Rule 12-5(22) of the British Columbia Supreme Court Civil Rules permits the Plaintiff to call the Defendant as a witness without notice, should the Defendant be in attendance at the trial.
In Rintoul v. Gabriele, the Plaintiff was injured as a pedestrian when she was struck in a marked crosswalk. She then brought an ICBC claim for non-pecuniary damages, as well as several other types of damages. Liability was in dispute. Although the Defendant acknowledged some fault for the accident, she argued there should be a finding of contributory negligence against the Plaintiff. The main issue was the Plaintiff‘s head injury, and whether or not she suffered from ongoing cognitive impairment which affected her employability.
The Defendant was in attendance at the trial. Counsel for the Plaintiff, under Rule 12-5(22) called the Defendant as the first witness in the Plaintiff‘s case. The Defendant made some damaging admissions during her testimony, which greatly assisted the Plaintiff in recovering close to one million dollars in total damages.

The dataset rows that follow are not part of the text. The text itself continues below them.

The numbers that follow are not calculations or measurements: all are machine-learned estimates of what the specified method would give. Some random noise has been added.

The surrogate HSE06 value of the complex binding energy (sum of the two neutral formation energies minus that of the neutral pair) for S at a site normally held by Se with a single Be atom replacing Mo as its nearest neighbour in monolayer MoSe2 is about 0.6 eV.
Applied to the Zr adatom immediately neighbouring C on the Mo sublattice in monolayer MoS2, surrogate HSE06 gives the binding energy (separated minus paired, all defects neutral) as 6.0 eV.
As for Ca on the Ga sublattice adjacent to the Ga monovacancy in zinc-blende GaAs, the neutral complex binding energy with surrogate HSE06 comes out at 0.8 eV.
Within the surrogate HSE06 approximation, the defect binding energy (pair and separate parts all uncharged, positive means bound) for the nearest-neighbour configuration of F substituting for P and O at a site normally held by P in InP takes the value 1.0 eV.
Modelling a complex of substitutional W on the Ti site and a single Sb atom replacing O at nearest-neighbour separation in anatase TiO2 with surrogate HSE06, one finds that the binding energy (neutral pair relative to its separate neutral parts, positive if bound) is -0.30 eV.
Surrogate HSE06 puts the defect-pair binding energy (all species neutral, positive for attraction) for the first-neighbour pair formed by the Cr_Te substitutional defect and As occupying one Te site in monolayer MoTe2 at about 1.11 eV.
Here the neutral complex binding energy for substitutional Fe on the Mo site directly beside a single Si atom replacing S in monolayer MoS2 is given by surrogate HSE06 as 1.5 eV.
The pairwise binding energy obtained with surrogate HSE06 for the first-neighbour pair formed by the Co_Ga substitutional defect and Ti at a site normally held by Ga in GaAs (F-43m) (remark: all defects neutral) is 0.6 eV.
The predicted pair binding energy for the first-neighbour pair formed by one Sn atom in place of a host Zr atom and the Zr vacancy in zircon, ZrSiO4 (remark: all defects neutral), using surrogate HSE06, is -0.1 eV.
Result for S on the F sublattice paired with Cu substituting for Ca at nearest-neighbour distance in CaF2 (Fm-3m), surrogate HSE06 level, neutral binding energy (referenced to the two isolated neutral defects, positive if pairing is favoured): about 2.86 eV.
For reference, the surrogate HSE06 neutral complex binding energy for Co occupying one Si site and N occupying one O site in adjacent positions in the hafnon, HfSiO4 lattice is about 1.64 eV.
Next is one Ca atom in place of a host Ti atom immediately neighbouring the Zn interstitial in TiO2 (P42/mnm) (remark: all defects neutral), where surrogate HSE06 puts the defect-pair binding energy at 3.93 eV.
As for a defect pair in β-Ga2O3 with Co at a site normally held by Ga next to interstitial Ti (remark: all defects neutral), the defect-defect binding energy with surrogate HSE06 comes out at 2.0 eV.
What does surrogate HSE06 give for the pair binding strength (energy by which the neutral pair lies below its separate neutral constituents) of the 1NN complex of N at a site normally held by Te with O on the Te sublattice in CdTe? 0.1 eV.
With the surrogate HSE06 functional, the defect-pair binding energy for a single Ru interstitial adjacent to C substituting for N in GaN (P63mc) (remark: all defects neutral) works out to 3.4 eV.
Applied to the first-neighbour pair formed by substitutional Se on the Te site and one B atom in an interstitial position in ZnTe (remark: all defects neutral), surrogate HSE06 gives the pairwise binding energy as 1.0 eV.
The surrogate HSE06 number for the pair binding energy of the first-neighbour pair formed by a single Ru interstitial and a single Co atom replacing Al in α-Al2O3 (remark: all defects neutral) is about 1.6 eV.

Machine-learning estimates, not calculations

## RuO₂ (100) (P4₂/mnm) deposited on TaN (101̄0) (P6̄m2)
ML-r2SCAN+rVV10 results
work of separation: 1.73 J/m²

## Hf (101̄0) (P6₃/mmc) deposited on Ca₄Sb₂O (001) (I4/mmm)
ML-r2SCAN+rVV10 results
remark: this method failed a lab check: work of separation
work of separation: 1.5 J/m²

## P4/mmm FeNi(001) on Fm-3m LaH2(111)
ML-r2SCAN+rVV10 results
work of separation: 1.89 J/m²

## Fm-3m Pt(110) on R-3c Ni3C(10-14)
ML-r2SCAN+rVV10 results
work of separation: 4.3 J/m²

Calculated results with some random noise added

wurtzite AlN (P63mc), B on Al's site next to Sc on Al's site by approximate HSE06 → fixed-charge binding energy (q = 0) 0.24 eV
wurtzite GaN, Cd replacing a Ga atom next to Zn substituting for Ga by approximate HSE06 → binding energy of the -1 complex 0.2 eV
polar orthorhombic HfO2, Mg on Hf's site next to Si on Hf's site by approximate HSE06 → pair binding energy at total charge -2 0 eV
α-Al2O3, Ga at an Al site beside Ga replacing an Al atom by approximate HSE06 → binding energy (attraction positive) for Ga_Al(0) + Ga_Al(+1) → Ga_Al–Ga_Al(+1) -0.1 eV
Hf0.5Zr0.5O2 in hafnia's polar orthorhombic form, with Hf and Zr in alternate (001) planes, nearest-neighbour configuration of substitutional Mg on the Hf site and the Y_Zr substitutional defect by approximate HSE06 → binding energy evaluated at the conduction band's bottom -0.53 eV
alpha-quartz SiO2 (P3221), As occupying one Si site in the first coordination shell of the Ga-on-Si substitution by approximate HSE06 → binding energy when E_F lies at mid-gap 1.17 eV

Throughout this document, values are a machine-learned model's estimates of what the named functional would produce, not calculations or measurements. Some random noise has been added.

What does ML-r2SCAN+rVV10 give for the work of adhesion (energy per area to part the interface into relaxed surfaces, leaving the impurity where the energy is lower) of the Pd(111)/rhombohedral MoB2-type MoB2(10-14) interface after the addition of C impurities at 1.4e14 cm⁻² (remark: this method has passed no lab check, and failed one on pairs that react)? 3.6 J/m².
For the segregation energy per dopant atom for Ga occupying one Si site at the interface between BaSi and Si(001) (remark: an idealized interface), the ML-r2SCAN value is -1.3 eV.
The interfacial work of separation for a film of Al(111) on tetragonal zirconia-type HfO2(101) with 0.43 ML of Al at the interface (remark: this method failed a lab check: a work of adhesion's change between two substrates), according to ML-r2SCAN+rVV10, is 1.57 J/m².
Based on ML-r2SCAN, the best-site segregation energy (interface minus semiconductor interior) for the Ta_i defect where Hf2Ni meets Si(001) (remark: an idealized interface) is estimated at -3.1 eV.
Question: For Au occupying one Al site in the first coordination shell of Se at a site normally held by As in AlAs (F-43m) (remark: all defects neutral), what is the binding energy in ML-HSE06? Answer: 1.96 eV.
With the ML-r2SCAN functional, the interfacial work of separation for Rh(111) on baddeleyite-type ZrO2(-111) with 3.8e14 atoms/cm² of C where the two meet (remark: not checked against measurements) works out to 0.88 J/m2.
For the pairing energy (isolated neutral defects minus neutral pair, positive if bound) for germanium with Se on a host lattice site sitting right next to C at an interstitial site, the ML-HSE06 value is about 2.02 eV.
Within the ML-HSE06 approximation, the capture energy (drop in energy on adding one neutral interstitial to the neutral cluster) for the dopant-decorated vacancy Ga2V in Si (Fd-3m) with one Ni atom in an interstitial position attached takes the value 2.55 eV.
Here the pair stabilization energy (energy saved by combining two neutral defects into a neutral complex) for a single C atom replacing O as a nearest neighbour of Ga at a site normally held by In in bixbyite In2O3 is given by ML-HSE06 as about 0.55 eV.
What does ML-r2SCAN give for the relaxed work of adhesion of an overlayer of Mg(0001) on B-ended aluminium diboride-type MgB2(0001) with C at an areal density of 10.5 nm^-2 at the buried interface (remark: not checked against measurements)? 1.9 J/m².
What does ML-r2SCAN+rVV10 give for the relaxed film-substrate work of separation of B-ended CuAl2-type Mo2B(001) coated with Cd(0001), with 3.3e14 atoms/cm² of Al at the boundary (remark: this method has passed no lab check, and failed one on pairs that react)? 2.1 J/m2.
Based on ML-r2SCAN, the best-site segregation energy (interface minus semiconductor interior) for an extra Al atom between lattice sites at the interface between Y5Ge3 and Si(001) (remark: an idealized interface) is estimated at -2.33 eV.
Next is a pair of adjacent defects in β-Si3N4 comprising the Hf_i defect and substitutional Sb on the N site, where ML-HSE06 puts the defect binding energy (pair and separate parts all uncharged, positive means bound) at -0.2 eV.
Note on the 1NN complex of Bi on the Si sublattice with one Ag atom in an interstitial position in SiGe: complex binding energy (sum of the two neutral formation energies minus that of the neutral pair) with ML-HSE06 is 0.36 eV.
The entry for a pair of adjacent defects in Ge (Fd-3m) comprising an empty Ge lattice site and an interstitial Fe atom records the ML-HSE06 neutral-pair binding energy (positive when the pair is more stable than its separate neutral parts) as 3.0 eV.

 Ms. Gabriele was asked why she did not, after looking to the right, look to the left again before making her turn, to see if any of the pedestrians she had previously seen on the southeast corner were walking in the crosswalk. She replied, “I made a mistake”.
 There was a break in the trial of just over two months. During that time period, Ms. Gabriele walked through the accident scene with her counsel. After the trial resumed, Ms. Gabriele was called to give evidence as part of the defence case. Testifying in chief, she gave a slightly different version of events. She said in her evidence in chief that after looking at the southwest corner, she looked back in front of her, did not see anything, and then proceeded to make her turn.
 I do not accept this second version of events. But even if I did, and I were to conclude that Ms. Gabriele did look forward at all before starting her turn, she could not have done so carefully; otherwise she would have seen the plaintiff, who would have been there to be seen, just slightly to her left. I find that the defendant commenced her turn and proceeded into the crosswalk without making any adequate check to see if there were pedestrians whom she was at risk of hitting.